WWD has noticed a lot of male models popping up in ads for, and editorials showcasing, women's clothing. The trade paper has dubbed these man candies "himbos." For example, Karl Lagerfeld can't seem to shoot anything these days without sticking his Guy Friday, Baptiste Giabiconi, in the frame with his lady models. He most recently put him in an editorial he shot for September's Numero starring Lara Stone (pictured above). Karl shared his thoughts on the new age of the himbo with WWD. He argues it's not so much about the exploitation of men as a woman's innate need and desire to impress them at all times:
“I think after the ugly skinny boys of Hedi [Slimane’s] days some ‘beauty’ was needed, but new beauty ... It’s very simple. They put the girls in a more lifestyle situation. Lonely girls can be a little sad in a fashion story. They dress not only for other girls, but also to please men. The popularity is sudden because there are a few new faces.”
Aside from Karl's work, himbos also appear in fall ads for: Dolce & Gabbana makeup, in which a nude David Gandy sniffs Scarlett Johansson's neck; Yves St. Laurent, in which Andrés Velencoso's bare, well-toned arms and legs peek out from behind a black leather-clad Christy Turlington; Saks Fifth Avenue, in which four models wearing only manties shoot hoops around model Stella Tennant; and Calvin Klein jeans and underwear, in which Jamie Dornan and Eva Mendes are very greasy and draped all over each other. Dsquared2 also features men and women in its ads, but are they really himbos? “To be perfectly honest, the presence of both men and a woman in the same ad shoot was a way to cut costs and get more value for your money,” designer Dean Caten told WWD. This way, the images can go in either men's or women's magazines.

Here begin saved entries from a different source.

Computed values

the gas-phase reaction Al(CH3)3 + Si(OH)(OSiH3)3 → Al(OSi(OSiH3)3)(CH3)2 + CH4 (second reactant: a molecular model of a lone silanol; surface modeled: silica) was studied in PBE0-D3(BJ)//ωB97X-D3(BJ) (remark: not checked against measurements; the new group bends back onto the metal, which a surface may not allow), where its ΔHr(T = 298 K) equals -177.7 kJ/mol.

First-principles data

With HSE06 with spin-orbit coupling where it matters, averaged at 300 K, over all directions, we obtain for Hg3I4Te (Cc) a HSE06 mean hole effective mass mh* of 1.14 m_0.

Calculations on a (103) slab of CsCu4S3 (P4/mmm) with r2SCAN+rVV10 (remark: perhaps lowered by a distortion) yield a surface energy per unit area of 0.46 J/m2.

Calculations on KPOF5 (P-1) with hybrid DFT (HSE06) yield a calculated band gap of 6.72 eV.

Calculations on α-ThSi2-type LaSi2 with DFT (r2SCAN) yield a formation energy per atom of -0.69 eV atom⁻¹. In experiments on LaSi2 (I41/amd), the formation enthalpy is -183 kJ/mol (298 K).

Calculations on Cu2S2Se2SnZn (Fmm2) with DFT (r2SCAN) yield a magnetic moment of 0.00 μ_B/atom.

With DFT (r2SCAN), we obtain for CaNd3Sc4Te8 (P-3m1) a formation energy per atom of -1.50 eV atom⁻¹.

Calculations on C4Hf3Sc (R-3m) with DFT (r2SCAN) yield a ρ_calc of 10.38 g/cm^3, a signed distance to the hull of all other phases (positive above) of 54 meV/atom, a cohesive energy Ec of 7.61 eV atom⁻¹ and a DOS(EF) of 0.28 per eV per atom.

With DFT (r2SCAN), we obtain for Tc2Os2C (P63/mmc) a formation energy per atom of -0.05 eV atom⁻¹.

Calculations on BiGaO3 (R3c) with DFT (PBEsol) yield a piezoelectric coefficient e33 along the direction of its maximum of 4.31 C m⁻², a maximum longitudinal piezoelectric strain coefficient of 68.2 pC/N, a maximum longitudinal piezoelectric voltage coefficient of 106.8 mV m/N, a largest shear component of the piezoelectric tensor dij of 131.0 pC/N, a dh of 23.4 pC/N and a largest squared coupling factor of the longitudinal thickness mode of 27.8 %.

With DFT (r2SCAN), we obtain for CoFe4Ni5 (P4/m) a ρ_calc of 8.67 g/cm^3, a signed distance to the hull of all other phases (positive above) of 31 meV/atom, a cohesive energy Ec of 4.76 eV atom⁻¹ and a DOS(EF) of 0.43 per eV per atom.

With DFT (r2SCAN), we obtain for LiAgCl2 (R-3m) an ion-clamped dielectric constant (r²SCAN) of 3.55.

Calculations on O6RbTe2 (R-3m) with DFT (r2SCAN) yield a ρ_calc of 5.21 g/cm^3 and a cohesive energy Ec of 3.75 eV atom⁻¹.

Formula  Space group  System  Method  Remark  Result
AgCuSn₂  P4/mmm, no. 123  -  r²SCAN+rVV10+SOC  doubtful  density of states within about 0.2 eV of the Fermi level 0.311 states/eV per atom; mean Fermi velocity 10.09 10⁵ m/s
MnFe₂Ga  Fm3̄m, no. 225  -  DFT (r2SCAN)  not the ground state  density of states within about 0.2 eV of the Fermi level 0.844 states/eV per atom; mean Fermi velocity 2.846 10⁵ m/s; spin polarisation near the Fermi level -44.02 %; largest spin moment on one atom 2.780 μB
Pd₄AuSn  C2/m, no. 12  uniaxial [001] strain of -0.75%  DFT-PBEsol  -  density of states within about 0.2 eV of the Fermi level 0.427 states/eV per atom; energy relative to the unstrained cell 0.373 meV/atom; uniaxial stress, positive in tension -1.027 GPa
WV2S5Te  Cm  -  r²SCAN+D3(BJ)  -  density of states within about 0.2 eV of the Fermi level 0.321 states/eV per atom; spin polarisation near the Fermi level -30.86 %; largest spin moment on one atom 0.889 μB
DFT results

O migration (outward) at Mo₃Si(110) (Si termination), initial state: most stable subsurface site down to 2.15 Å, final state: most stable surface site, 1.5 O atoms nm⁻²; RPBE on rescaled rev-vdW-DF2 geometries (remark: not checked against measurements); overall barrier (without zero-point energy) 0.04 eV
gold–thallium neutral-atom pair in isolation, lowest state identified, spin-unrestricted SCF; scalar-relativistic r²SCAN; expectation value of S² (1.6 Å apart) 0.00; expectation value of S² (1.8 Å apart) 0.00; expectation value of S² (2 Å apart) 0.00; expectation value of S² (2.2 Å apart) 0.00; expectation value of S² (2.4 Å apart) 0.00
the gas-phase ion-pair formation e⁻ + Mo(C4H6)(CO)2 → Mo(CO)2⁻ + 1,3-C4H6⁺ + e⁻, ligand: butadiene; r²SCAN-D4//ωB97X-D3(BJ) (remark: not checked against measurements); thermochemical threshold energy at 0 K 10.23 eV
palladium silicide (P6̄2m), silicon-on-palladium antisite defect (SiPd), Pd sublattice, 3g sites; r²SCAN + dilute-defect thermodynamics (remark: not checked against measurements; the crystal distorts easily, so it may depend on the cell; may depend on the cell's size); effective formation energy at low temperature (stoichiometric crystal) 2.03 eV
Ti-site-substituted BaTiO₃ in the perovskite structure (3 Zr per 8 f.u.), stress-free monoclinic Cm structure, one SQS configuration; r²SCAN+rVV10 (remark: not checked against measurements); share of O in the valence band edge 0.99; share of Ti in the conduction band edge 0.79; share of Zr in the conduction band edge 0.11; share of O in the conduction band edge 0.08
parallel-aligned MoS₂ bilayer undergoing in-plane interlayer translation from AbA BcB to AbA CaC registry, biaxial strain ε = -4%, site order: bottom to top, uppercase = anion; rev-vdW-DF2 (remark: not checked against measurements); lattice constant (fixed at the lone layer's with this strain) 3.037 Å; change in the electrostatic potential step (vacuum above minus below) 93.8 mV; switchable 2D polarization (half the magnitude of the change in the vertical dipole per area) 0.415 pC/m; 2D elastic constant C11 of one layer 184.8 N/m; 2D elastic constant C12 of one layer 40.1 N/m
adsorbed CHF₃ on clean Pnma NiSi(010), with b the shortest cell edge, intact molecule, surface coverage 0.89 nm^-2; r²SCAN+rVV10 (remark: not checked against measurements; the thin slab distorts; the surface is metastable, as it has a lower form); adsorption energy (negative if bound) -0.27 eV
amorphous InGaZnO4 of low density (4.75 g/cm³), In atom (bonded to 5 O; 3.41 Å from the defect) at an O vacancy holding one H (charge +1; as H on metal; the missing O was bonded to 2 Ga and 1 Zn; nearest metals Zn at 2.0 Å, Ga at 2.5 Å, Ga at 3.3 Å, In at 3.6 Å and In at 3.7 Å); HSE06 on r²SCAN geometries (remark: such values missed their lab check, which had only other elements; a learned potential made the glass; includes a lasting rearrangement of the glass); quadrupole coupling C_Q of ¹¹⁵In 268 MHz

But back to the No. 1 (original?) himbo, Baptiste, Karl says he's like “a boy version of Gisele [Bündchen]: skinny, skinny but with an athletic body — good for clothes and great with no clothes.” Okay, we take it back — himbos are all about exploitation. Someone else aside from Caten should relate this trend to the economy, and it may as well be us: Perhaps the rise of the himbo is just a new sales tactic to spur spending. The message: "Buy our stuff and gorgeous scantily clad men will frolic around you and rub up on you." We're sold.